The key lies in establishing proper synchronization among the three components of the process. A version of the batch job capable of preserving the integrity of the process while reducing its runtime might take on the following form:

/* Create SWA message queue */
CRTMSGQ MSGQ(SWA)
/* Clear if exists */
MONMSG CPF2112 EXEC(DO)
CLRMSGQ SWA
ENDDO
/* BEFORE backup */
SAVOBJ OBJ(OBJ1 OBJ2… OBJn)
LIB(APPLIB)
DEV(xxxxxxx)
SAVACT(*LIB)
SAVACTMSGQ(SWA)
/* Wait for the SWA checkpoint and process possible error conditions */
CALL WAITANDER1
/* Run batch proces */
CALL PGM(BATCH)
/* Wait for the BEFORE backup yo complete and process possible error conditions */
CALL WAITANDER2
./* AFTER backup */
SAVOBJ OBJ(OBJ1 OBJ2… OBJn)
LIB(APPLIB)
DEV(xxxxxxx)
SAVACT(*LIB)
SAVACTMSGQ(SWA)
/* Wait for the SWA checkpoint and process possible error conditions */

This approach would indeed be effective. However, it’s worth noting that, on one hand, the script has significantly grown in size and may have lost its original clarity. On the other hand, creating the WAITANDER1 and WAITANDER2 programs is not a trivial task. In essence, while SWA can be quite valuable, its implementation is far more intricate than simply adding a related parameter to the backup commands.

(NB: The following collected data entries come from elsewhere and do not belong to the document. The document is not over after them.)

Calculated properties

| formula | symmetry | case | lab value | theory | result |
|---|---|---|---|---|---|
| MgC2 | P42/mnm | - | a = 3.934, c = 5.021 Å (powder, diffraction), density 2.1 g/cm³ (tetragonal) | HSE06 | lattice constant a 3.926 Å; lattice constant c 4.943 Å; density 2.107 g/cm³; mean distance to the nearest neighbour 1.547 Å; shortest distance from C to its first shell of neighbours 1.244 Å; longest distance from C to its first shell of neighbours 1.244 Å |
| ordered Hg₀.₅Zn₀.₅S₀.₅Se₀.₅ | No. 160 | +3% isotropic strain within the (0001) plane | - | PBEsol | lattice constant a 4.154 Å; lattice constant c 19.83 Å; density 6.339 g/cm³; mean distance to the nearest neighbour 2.467 Å; shortest distance from Hg to its first shell of neighbours 2.527 Å; longest distance from Hg to its first shell of neighbours 2.624 Å |
| In₃Ga₃PSb₅ | No. 25 | -3.6% isotropic strain within the (001) plane | - | r²SCAN | lattice constant a 5.354 Å; lattice constant b 5.403 Å; lattice constant c 10.11 Å; density 6.778 g/cm³; mean distance to the nearest neighbour 2.756 Å; shortest distance from Sb to its first shell of neighbours 2.615 Å |
| CrCo₂ | No. 63 | - | - | r²SCAN | lattice constant a 2.458 Å; lattice constant b 12.78 Å; lattice constant c 3.931 Å; density 9.135 g/cm³; mean distance to the nearest neighbour 2.422 Å; shortest distance from Cr to its first shell of neighbours 2.424 Å |
| PtZn2Al | P63/mmc | - | - | r²SCAN | lattice constant a 4.217 Å; lattice constant c 8.028 Å; density 9.478 g/cm³; mean distance to the nearest neighbour 2.528 Å |
| TaMo₃Se₆Te₂ | No. 187 | - | - | rev-vdW-DF2 | lattice constant a 3.351 Å; lattice constant c 26.92 Å; density 7.598 g/cm³; mean distance to the nearest neighbour 2.613 Å |
| La₄CuO₇ | No. 12 | P = 20 GPa | - | r²SCAN | lattice constant a 12.98 Å; lattice constant b 3.928 Å; lattice constant c 8.718 Å; density 7.547 g/cm³; mean distance to the nearest neighbour 2.135 Å; shortest distance from La to its first shell of neighbours 2.211 Å |
| Nb₂GeSe₂ | No. 166 | -3.6% uniaxial deformation along [11̄00] | - | r²SCAN+D3(BJ) | lattice constant a 3.539 Å; lattice constant c 27.39 Å; density 6.822 g/cm³; mean distance to the nearest neighbour 2.569 Å; shortest distance from Se to its first shell of neighbours 2.621 Å; longest distance from Se to its first shell of neighbours 2.635 Å |
| Cu₅Si | No. 189 | - | Cu5Si (γ, β-Mn type, P4132): density 7.94 g/cm³ | r²SCAN | lattice constant a 4.398 Å; lattice constant c 4.139 Å; density 8.283 g/cm³; mean distance to the nearest neighbour 2.510 Å |
| Ni₂Cu₇Sn₃ | No. 44 | - | - | r²SCAN | lattice constant a 3.882 Å; lattice constant b 11.55 Å; density 9.337 g/cm³; mean distance to the nearest neighbour 2.626 Å |
| cubic perovskite BaVO₃ | - | +1.5% uniaxial deformation along [111] | unstrained BaVO3 (Pm-3m): a = 3.943 Å (295 K, Rietveld analysis of diffraction data) | PBEsol | lattice constant a 3.910 Å; density 6.566 g/cm³; mean distance to the nearest neighbour 2.114 Å; shortest distance from Ba to its first shell of neighbours 2.748 Å; longest distance from Ba to its first shell of neighbours 2.781 Å; mean transverse strain -0.310 % |
| LuNi5 | P6/mmm | - | a = 4.832 Å | PBEsol | lattice constant a 4.760 Å; lattice constant c 3.896 Å; density 10.17 g/cm³; mean distance to the nearest neighbour 2.443 Å; shortest distance from Lu to its first shell of neighbours 2.748 Å; longest distance from Lu to its first shell of neighbours 3.076 Å |
| ordered WSe₀.₅Te₁.₅ | No. 6 | - | - | r²SCAN+D3(BJ) | lattice constant a 6.257 Å; lattice constant b 3.431 Å; lattice constant c 7.068 Å; density 9.079 g/cm³; mean distance to the nearest neighbour 2.652 Å; β of the conventional cell 90.92 ° |
| IrCo₄ | No. 12 | -1.6% uniaxial deformation along [100] | - | PBEsol | lattice constant a 8.188 Å; lattice constant b 2.556 Å; lattice constant c 6.111 Å; density 12.83 g/cm³; mean distance to the nearest neighbour 2.437 Å; shortest distance from Co to its first shell of neighbours 2.422 Å |
| cubic perovskite CaVO₃ | - | - | a = 3.76 Å (cubic perovskite); CaVO3 (perovskite type, Pnma): density 4.291 g/cm³ (X-ray cell volume) | r²SCAN | lattice constant a 3.780 Å; density 4.274 g/cm³; mean distance to the nearest neighbour 2.047 Å |
| Co₅Ge | No. 65 | - | - | PBEsol | lattice constant a 3.511 Å; lattice constant b 10.51 Å; lattice constant c 3.478 Å; density 9.501 g/cm³; mean distance to the nearest neighbour 2.416 Å |
| MgLa₃Ce₃Sn | No. 115 | - | - | PBEsol | lattice constant a 4.865 Å; lattice constant c 9.587 Å; density 7.172 g/cm³; mean distance to the nearest neighbour 3.401 Å; shortest distance from Ce to its first shell of neighbours 3.386 Å; longest distance from Ce to its first shell of neighbours 3.444 Å |
| ScTe | No. 194 | - | a = 4.097, c = 13.602 Å (293 K, diffraction); ScTe (hexagonal, P63/mmc): density 5.65 g/cm³ (298 K) | r²SCAN | lattice constant a 4.131 Å; lattice constant c 13.75 Å; density 5.640 g/cm³; mean distance to the nearest neighbour 2.919 Å; shortest distance from Te to its first shell of neighbours 2.898 Å; longest distance from Te to its first shell of neighbours 2.983 Å |
| Na₂Sc₂SbCl₅ | No. 139 | P = 1 GPa | - | r²SCAN+D3(BJ) | lattice constant a 5.481 Å; lattice constant c 16.29 Å; density 2.951 g/cm³; mean distance to the nearest neighbour 2.608 Å; mean distance from the Sc site to its 6 nearest neighbours 2.654 Å |
| FePt6Ni | P4/mmm | +2% biaxial strain in the (001) plane | - | PBEsol | lattice constant a 3.917 Å; lattice constant c 7.474 Å; density 18.61 g/cm³; mean distance to the nearest neighbour 2.705 Å; shortest distance from Fe to its first shell of neighbours 2.703 Å; longest distance from Fe to its first shell of neighbours 2.770 Å |
| ordered Sn₀.₂₅Ge₀.₇₅Se₀.₇₅Te₀.₂₅ | No. 6 | +1.2% isotropic strain within the (001) plane | - | r²SCAN+rVV10 | lattice constant a 4.782 Å; lattice constant b 3.996 Å; lattice constant c 11.04 Å; density 5.516 g/cm³; mean distance to the nearest neighbour 2.620 Å; shortest distance from Sn to its first shell of neighbours 2.772 Å |
| Ni₃B₂ | No. 71 | +1% uniaxial deformation along [001] | unstrained Ni3B2 (phase not stated): density 7.5 g/cm³ (pycnometric) | r²SCAN | lattice constant a 3.027 Å; lattice constant b 4.418 Å; lattice constant c 6.311 Å; density 7.779 g/cm³; mean distance to the nearest neighbour 1.964 Å; shortest distance from Ni to its first shell of neighbours 2.013 Å |
| Ag₅Te₂Se | No. 15 | - | - | r²SCAN | lattice constant a 4.637 Å; lattice constant b 13.68 Å; lattice constant c 13.21 Å; density 6.926 g/cm³; mean distance to the nearest neighbour 2.657 Å; β of the conventional cell 90.80 ° |
| Rb₄PtAs₂ | No. 166 | P = 3 GPa | - | r²SCAN | lattice constant a 5.614 Å; lattice constant c 26.88 Å; density 4.663 g/cm³; mean distance to the nearest neighbour 2.918 Å; shortest distance from Pt to its first shell of neighbours 2.327 Å; longest distance from Pt to its first shell of neighbours 2.327 Å |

| Compound | Space group | Case | Method | Remark | Result |
|---|---|---|---|---|---|
| amorphous SiO₂ with 4.1 OH/nm² | - | tetrakis(dimethylamido)hafnium adsorbed on a full inhibitor layer of butyl(dimethylamino)dimethylsilane (bound by SiMe2(nBu)(NMe2) + H* → SiC6H15* + C2H7N; 2.1 per nm²), supercell area 1.45 nm², p_gas = 10 Pa | transition-state theory on optB88-vdW//r2SCAN+rVV10 | not checked against measurements; one patch of a glass that a learned potential made; the slab has a lower form; with estimated vibrations | log10 of the equilibrium fractional coverage by the intact molecule, ignoring reactions (250 °C) -4.8 |
| isolated Na⁰–Ir⁰ atom pair | - | lowest electronic state found, classical scattering, repulsive part of the potential, vs. center-of-mass energy | scalar-relativistic CCSD(T) | not checked against measurements | momentum-transfer cross section (at 100 eV) 3.62 Å²; momentum-transfer cross section (at 300 eV) 2.21 Å²; momentum-transfer cross section (at 1000 eV) 1.13 Å² |
| the gas-phase reaction InMe2(dmp) + H2O → InMe2(OH) + NMe2Pr | - | dmp: 3-dimethylaminopropyl | CCSD(T)//PBE0-D3(BJ) | not checked against measurements; the barrier from the reactants' complex may be much higher | activation enthalpy at 298 K (one step, from separated reactants) 79.5 kJ/mol |
| the gas-phase dissociative electron attachment e⁻ + SiCl2I2 → SiCl2I⁻ + I | - | - | CCSD(T)//ωB97X-D3(BJ) | not checked against measurements | thermochemical threshold energy at 0 K -0.11 eV |
| gas-phase reaction TaCl5(PH3) → TaCl5 + PH3 | - | - | ωB97M-V//PBE0-D3(BJ) | not checked against measurements | bond dissociation enthalpy at 298 K 59.6 kJ/mol; Gibbs energy of reaction at 298 K and 1 bar 16 kJ/mol; Gibbs energy of reaction at 500 K and 1 bar -14 kJ/mol; Gibbs energy of reaction at 700 K and 1 bar -44 kJ/mol |
| CH₃NCH/Co(0001) | - | - | optB88-vdW//rev-vdW-DF2 | the same calculation in rev-vdW-DF2 missed its lab check | formation energy (against CH4(g), NH3(g) and H2(g)) 1.77 eV |
| TaN | Fm3̄m, No. 225 | random substitution of tantalum by aluminum, Ta-site fraction 6%, overall site fraction 2.9/100 | PBEsol | the perfect host distorts too | density 14.9 g/cm³; volume change from the perfect crystal with as many sites (uncertain by 0.5 points or more) -0.9 % |
| amorphous indium-zinc oxide (1:2 In:Zn) | - | O atom (bonded to 3 In and 1 Zn; 3.10 Å from the defect) at an O vacancy holding one H (charge -1; as H on metal; the missing O was bonded to 4 In; nearest metals In at 1.9 Å, In at 2.2 Å, In at 2.3 Å, In at 2.7 Å and Zn at 2.9 Å) | r2SCAN | not checked against measurements; a learned potential made the glass; it may ionize in a larger cell; metals trap two of the electrons, and in HSE06 such forms are almost never as stable as charge +1; without the cell's charged background, about 0.2 eV higher per unit of positive charge; with the core hole its sign may differ | initial-state O 1s binding-energy shift (relative to its element's mean in the defect-free film) -0.23 eV; initial-state O 1s binding-energy shift (relative to the same atom without the defect) -0.08 eV |
| alpha-Al₂O₃ | R3̄c, No. 167 | Mg_Al, net charge -1 e | r2SCAN | - | on-site force constant of Mg (softest direction) 14.5 eV/Å²; on-site force constant of Mg (intermediate direction) 18.2 eV/Å²; on-site force constant of Mg (stiffest direction) 18.2 eV/Å² |
| gas-phase reaction Mo(OtBu)6 + H2O → Mo(OH)(OtBu)5 + tBuOH | - | - | PBE0-D3(BJ) | - | magnitude of the transition state's imaginary frequency 160 cm-1; O-H distance in the transition state (breaking bond) 1.047 Å; Mo-O distance in the transition state (breaking bond) 2.238 Å; O-H distance in the transition state (forming bond) 1.360 Å; Mo-O distance in the transition state (forming bond) 2.476 Å |
| SiBr₃N(CH₃)₂* → N(CH₃)₂* + SiBr₃* on TiSi(210) (Si-term., b < c < a) | - | - | RPBE//rev-vdW-DF2 | not checked against measurements | reaction energy (each species adsorbed separately) -0.76 eV |
| isolated Na⁰–Ta⁰ atom pair | - | lowest state found, φ defined by V(r) = (Z_1Z_2e²/4πε_0r)φ(r) | scalar-relativistic r2SCAN | not checked against measurements; lacks spin-orbit coupling, which matters here | screening function (1.5 Å apart) 0.00156; screening function (1.6 Å apart) 0.00114; screening function (1.8 Å apart) 0.000625; screening function (2 Å apart) 0.000339; screening function (2.2 Å apart) 0.000119; screening function (2.4 Å apart) -2.56e-05 |
| Cs₇O | P6̄m2, No. 187 | at the r2SCAN equilibrium geometry | r2SCAN | - | ballistic conductance per area (across the (0001) plane) 0.0987 ×10¹⁵ S/m²; ballistic conductance per area (across the (10-10) plane) 0.105 ×10¹⁵ S/m²; ballistic conductance per area (across the (11-20) plane) 0.108 ×10¹⁵ S/m²; ballistic conductance per area (across the (10-11) plane) 0.111 ×10¹⁵ S/m² |
| zinc-blende GaAs | F4̄3m, No. 216 | Ga_As, charge +1, spin 3/2, about Td symmetry, nucleus: Ga with 4 Ga at 2.56 to 2.59 Å, part of the defect and with the most spin | HSE06 | the ground state is unsure; the isotropic part lacks core polarization | principal ⁶⁹Ga hyperfine value (smallest in size) -119 MHz; principal ⁶⁹Ga hyperfine value (middle in size) -119 MHz; principal ⁶⁹Ga hyperfine value (largest in size) -119 MHz |
| H-transfer step from adsorbed CH₃N(C)CH₃ to the W(110) surface, CH₃N(C)CH₃* → CH₃N(C)CH₂* + H* | - | - | optB88-vdW//rev-vdW-DF2 | the same calculation in rev-vdW-DF2 missed its lab check | activation barrier from the adsorbed reactant 0.77 eV |
| isolated As⁰–Rh⁰ atom pair | - | lowest electronic state found, relative to the separated-atom limit | scalar-relativistic Hartree-Fock | not checked against measurements | interaction energy (0.7 Å apart) 688.3 eV; interaction energy (0.8 Å apart) 424.6 eV; interaction energy (0.9 Å apart) 268.4 eV; interaction energy (1 Å apart) 170.6 eV; interaction energy (1.1 Å apart) 107.1 eV; interaction energy (1.2 Å apart) 66.92 eV |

Fortunately, the story doesn’t end here. The iSTREAM option 1 (Flash Execution) comes to the rescue, facilitating the establishment of the requisite level of parallelism while upholding the integrity of backup data.

To set up SWA in iSTREAM, the SAVOBJ command needs to be configured for transformation:

ENAASYEXE COMMAND(SAVOBJ)

Also, the iSTREAM mode (see https://cyprolics.co.uk/rmvjrnchg-rollback-dilemma/  for the description) for the job would have to be defined as follows

STRISTMOD UNIT(BKP) ASYEXE(*YES)

The first parameter identifies a group of jobs that share similar command transformation requirements. The second parameter activates SWA. The subsequent sequence of events involves iSTREAM generating a message queue each time SAVOBJ is run by the command processor. It appends the necessary SWA parameters to the command, initiates the backup process as a batch job, and continuously monitors the message queue for the “checkpoint taken” message. Only after receiving this message does control return to the next command in the program currently being executed.

The key point is that the original CL program can remain unaltered, while iSTREAM takes care of all the essential transformations, monitoring, and error processing. iSTREAM also offers the flexibility of the WAITASYRQS command, which allows jobs to wait for the completion of previously submitted SWA backups, and it provides a DSPASYRQS dashboard to manage active backups.

Of course, iSTREAM provides a significantly broader functional range when it comes to SWA. For instance, it allows you to submit multiple backups either serially or in parallel mode. You can also run BRMS and ROBOT/SAVE backups in SWA mode with the same level of control as regular IBM i backups. Furthermore, you can even send backups from one partition to another for execution, although this function is exclusively supported for configurations using Assure MIMIX for High Availability and/or Distarter Recovery.

All of the functionalities mentioned above can be achieved without making any changes to the original batch, which can remain completely untouched:

/* BEFORE backup */
SAVOBJ OBJ(OBJ1 OBJ2… OBJn) LIB(APPLIB) DEV(xxxxxx) SAVACT(*LIB)
/* Run batch proces */
CALL PGM(BATCH)
/* AFTER backup */
SAVOBJ OBJ(OBJm OBJo… OBJp) LIB(APPLIB) DEV(xxxxxx) SAVACT(*LIB)

iSTREAM essentially transforms the above program into a multifunctional logical script that can be interpreted in various ways at runtuime, depending on the configuration defined.